Tells us more about your inexperience with raids than anything tbh. If you think just reading a guide will net you a nice shiny log you have no idea.
ulduar was released in 2009. 5 years after wow was released. wotlk was the second expansion, and ulduar was the second raid of the second expansion.
the excuse of “players are better now” is no longer valid.
honestly, i dont know why people finish raids so quickly and easily today.
maybe its better computers and faster internet.
maybe its better and more accurate addons.
maybe its advanced sim system.
whatever the case is, “better at the game” is no longer an excuse, not in wotlk.
Ofcourse it is.
Yes, part of the players tool kill making them better players.
Not only that, they have had much more resources for the game before. They can look into history to find out information where they would have been needing to discover it for themselves before.
They have so much more going in their favour.
addons dont make you good at the game. a good player is a player who can CC 2 guys at the same time and kill the third.
popping dps and walking left when the popup tells you to, isnt skill. its just following instruction.
these addons existed back in the day, but over the years the addons improved, to the point blizzard had to create mythic raiding to overcome it, and then make mythic raids too hard for any mortal without addons.

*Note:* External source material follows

35.92], [1.87, 15.54, 36.05], [0.71, 12.59, 35.55], [4.37, 14.82, 34.93], [4.36, 1.68, 34.86], [0.66, 3.94, 34.26], [1.83, 0.95, 33.73], [1.89, 14.05, 33.72], [3.08, 3.19, 33.16], [4.29, 0.2, 32.57], [4.23, 13.29, 32.56], [0.67, 2.48, 32.06], [1.95, 12.58, 31.46], [1.95, 15.17, 31.39], [3.08, 1.67, 30.78], [4.24, 14.46, 30.28], [1.89, 3.94, 30.31], [0.7, 0.97, 29.67], [1.88, 13.72, 29.06], [4.26, 3.21, 29.12], [3.14, 0.27, 28.56], [2.0, 2.5, 28.01], [4.33, 12.9, 27.96], [0.69, 15.24, 27.22], [4.14, 4.38, 26.87], [4.44, 1.82, 26.78], [3.06, 14.41, 26.29], [1.76, 3.72, 25.73], [2.25, 1.01, 25.63], [0.55, 13.67, 25.34]], "relaxed_positions_A": [[2.94, 1.52, 6.53], [2.94, 6.35, 6.53], [0.57, 0.0, 6.62], [4.49, 1.42, 7.03], [4.49, 6.45, 7.03], [2.27, 0.0, 7.0], [2.42, 3.94, 8.17], [0.28, 5.53, 8.26], [0.28, 2.34, 8.26], [2.31, 0.0, 9.41], [4.75, 6.26, 9.77], [4.75, 1.61, 9.78], [0.64, 0.0, 9.95], [3.05, 6.43, 10.09], [3.05, 1.43, 10.09], [0.65, 5.36, 11.07], [0.65, 2.5, 11.07], [3.06, 3.93, 11.19], [2.36, 5.53, 11.41], [2.36, 2.34, 11.41], [4.72, 3.93, 11.72], [4.81, 0.0, 12.89], [2.67, 1.64, 12.89], [2.67, 6.23, 12.89], [4.72, 3.93, 14.07], [2.35, 2.33, 14.38], [2.35, 5.53, 14.38], [3.05, 3.93, 14.59], [0.65, 2.5, 14.72], [0.65, 5.36, 14.72], [3.05, 1.43, 15.7], [3.05, 6.43, 15.7], [0.65, 0.0, 15.83], [4.75, 1.6, 16.04], [4.75, 6.26, 16.04], [2.31, 0.0, 16.35], [2.4, 3.93, 17.53], [0.27, 5.57, 17.53], [0.27, 2.29, 17.53], [2.31, 0.0, 18.7], [4.73, 6.25, 19.01], [4.74, 1.61, 19.01], [0.65, 0.02, 19.23], [3.02, 6.4, 19.33], [3.03, 1.45, 19.33], [0.6, 5.33, 20.32], [0.6, 2.5, 20.35], [3.01, 3.91, 20.51], [2.3, 5.52, 20.65], [2.31, 2.3, 20.67], [4.67, 3.93, 21.02], [0.02, 15.72, 22.15], [2.57, 1.48, 22.12], [2.55, 6.26, 22.14], [4.62, 3.86, 23.43], [2.15, 2.11, 23.6], [2.25, 5.44, 23.56], [2.9, 3.77, 23.75], [0.52, 2.44, 24.08], [0.69, 5.15, 24.28], [2.94, 9.38, 6.53], [2.94, 14.21, 6.53], [0.57, 7.87, 6.62], [4.49, 9.28, 7.03], [4.49, 14.31, 7.03], [2.27, 7.86, 7.0], [2.42, 11.8, 8.17], [0.28, 13.4, 8.26], [0.28, 10.2, 8.26], [2.31, 7.86, 9.41], [4.75, 14.12, 9.77], [4.75, 9.47, 9.78], [0.64, 7.86, 9.95], [3.05, 14.29, 10.09], [3.05, 9.29, 10.09], [0.65, 13.22, 11.07], [0.65, 10.37, 11.07], [3.06, 11.79, 11.19], [2.36, 13.39, 11.41], [2.36, 10.2, 11.41], [4.72, 11.79, 11.72], [4.81, 7.86, 12.89], [2.67, 9.5, 12.89], [2.67, 14.09, 12.89], [4.72, 11.79, 14.07], [2.35, 10.19, 14.38], [2.35, 13.39, 14.38], [3.05, 11.79, 14.59], [0.65, 10.36, 14.72], [0.65, 13.23, 14.72], [3.05, 9.29, 15.7], [3.05, 14.3, 15.7], [0.65, 7.86, 15.83], [4.75, 9.46, 16.04], [4.75, 14.13, 16.04], [2.31, 7.86, 16.35], [2.4, 11.79, 17.53], [0.27, 13.43, 17.53], [0.27, 10.16, 17.53], [2.31, 7.86, 18.7], [4.78, 14.15, 19.0], [4.76, 9.44, 19.02], [0.65, 7.85, 19.22], [3.07, 14.31, 19.34], [3.07, 9.25, 19.44], [0.71, 13.24, 20.28], [0.68, 10.34, 20.33], [3.08, 11.79, 20.41], [2.42, 13.41, 20.67], [2.37, 10.2, 20.73], [4.75, 11.82, 20.87], [4.77, 8.04, 22.3], [2.64, 9.58, 22.29], [2.9, 14.08, 22.12], [0.02, 11.97, 23.13], [2.32, 10.4, 23.76], [2.53, 13.61, 23.71], [3.21, 11.93, 23.83], [0.65, 10.64, 24.0], [0.77, 13.47, 23.66], [4.29, 9.06, 38.37], [4.31, 11.53, 38.38], [3.1, 6.12, 37.8], [1.86, 11.04, 37.36], [1.9, 8.42, 37.3], [0.72, 5.39, 36.73], [4.33, 10.28, 36.03], [4.29, 7.66, 36.16], [3.14, 4.71, 35.67], [1.99, 6.95, 35.04], [1.98, 9.53, 34.97], [3.09, 11.79, 34.37], [4.26, 8.79, 33.84], [4.32, 6.17, 33.83], [0.7, 11.04, 33.27], [1.91, 8.05, 32.68], [1.85, 5.42, 32.67], [3.1, 10.33, 32.17], [4.37, 4.71, 31.57], [4.37, 7.29, 31.5], [0.7, 9.52, 30.89], [1.85, 6.56, 30.41], [4.31, 11.81, 30.38], [3.09, 8.82, 29.82], [4.29, 5.82, 29.2], [1.86, 11.05, 29.17], [0.69, 8.1, 28.7], [4.39, 10.31, 28.16], [1.92, 5.01, 28.08], [3.04, 7.32, 27.53], [1.8, 12.11, 26.82], [1.97, 9.55, 26.92], [0.7, 6.45, 26.35], [4.17, 11.23, 25.77], [4.39, 8.68, 25.92], [3.14, 6.14, 25.49], [1.88, 1.2, 38.37], [1.91, 3.67, 38.38], [0.7, 13.98, 37.8], [4.27, 3.18, 37.36], [4.31, 0.56, 37.3], [3.12, 13.25, 36.73], [1.93, 2.42, 36.03], [1.89, 15.53, 36.16], [0.73, 12.57, 35.67], [4.4, 14.81, 35.04], [4.38, 1.67, 34.97], [0.68, 3.92, 34.37], [1.85, 0.93, 33.84], [1.91, 14.03, 33.83], [3.1, 3.18, 33.27], [4.31, 0.19, 32.68], [4.26, 13.28, 32.67], [0.7, 2.47, 32.17], [1.97, 12.57, 31.57], [1.97, 15.15, 31.5], [3.1, 1.66, 30.89], [4.26, 14.44, 30.36], [1.91, 3.93, 30.39], [0.72, 0.96, 29.77], [1.9, 13.69, 29.13], [4.27, 3.18, 29.19], [3.15, 0.26, 28.65], [2.02, 2.47, 28.07], [4.33, 12.87, 28.01], [0.69, 15.2, 27.25], [4.12, 4.32, 26.9], [4.43, 1.76, 26.87], [3.07, 14.36, 26.35], [1.72, 3.66, 25.76], [2.27, 1.0, 25.69], [0.54, 13.63, 25.39]], "largest_force_eV_per_A": 0.021}, "run_times": ["structure search with the learned potential PET-MAD and D3 (192 atoms): 757 s on 16 vCPUs (AMD EPYC).", "r²SCAN+rVV10 potentials and edges of a bulk crystal in our DFT code (15 atoms): 15 s on 16 vCPUs (Intel Xeon).", "HSE06 band edges of a bulk crystal in our DFT code (15 atoms): 12 s on 16 vCPUs (AMD EPYC).", "r²SCAN+rVV10 relaxation of a slab in our DFT code, 7 runs (72 to 192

cut the addons, and then we’ll talk. and i promise you, the skill level will equalize to original wow.
and btw, during wotlk era, we had youtube. we had wowwiki. gamer forums listen bis items and bis skill tree. we all saw the boss fights and guides and stuff.
players used everything available. but no one could sim. which is a HUGE advantage.
Addons, Sources of Knowledge, Better Technology all accumulate in making the player better. It doesn’t matter if they’re still just a lump of Flesh and bone sat in front of a box.
It’s the experience, the tools and knowing who to apply them which makes the player better.
when you are being trained to use a an all powerful tool, you dont become better player, you just get bad habbits that make you a bad player. because the moment you lose those tools, you are losing all that supposed “skill”.
reacting to the encounter itself instead of reacting to super-addons, makes you a better player.
during original wotlk, players had powerful addons, but nothing even close to what we have now.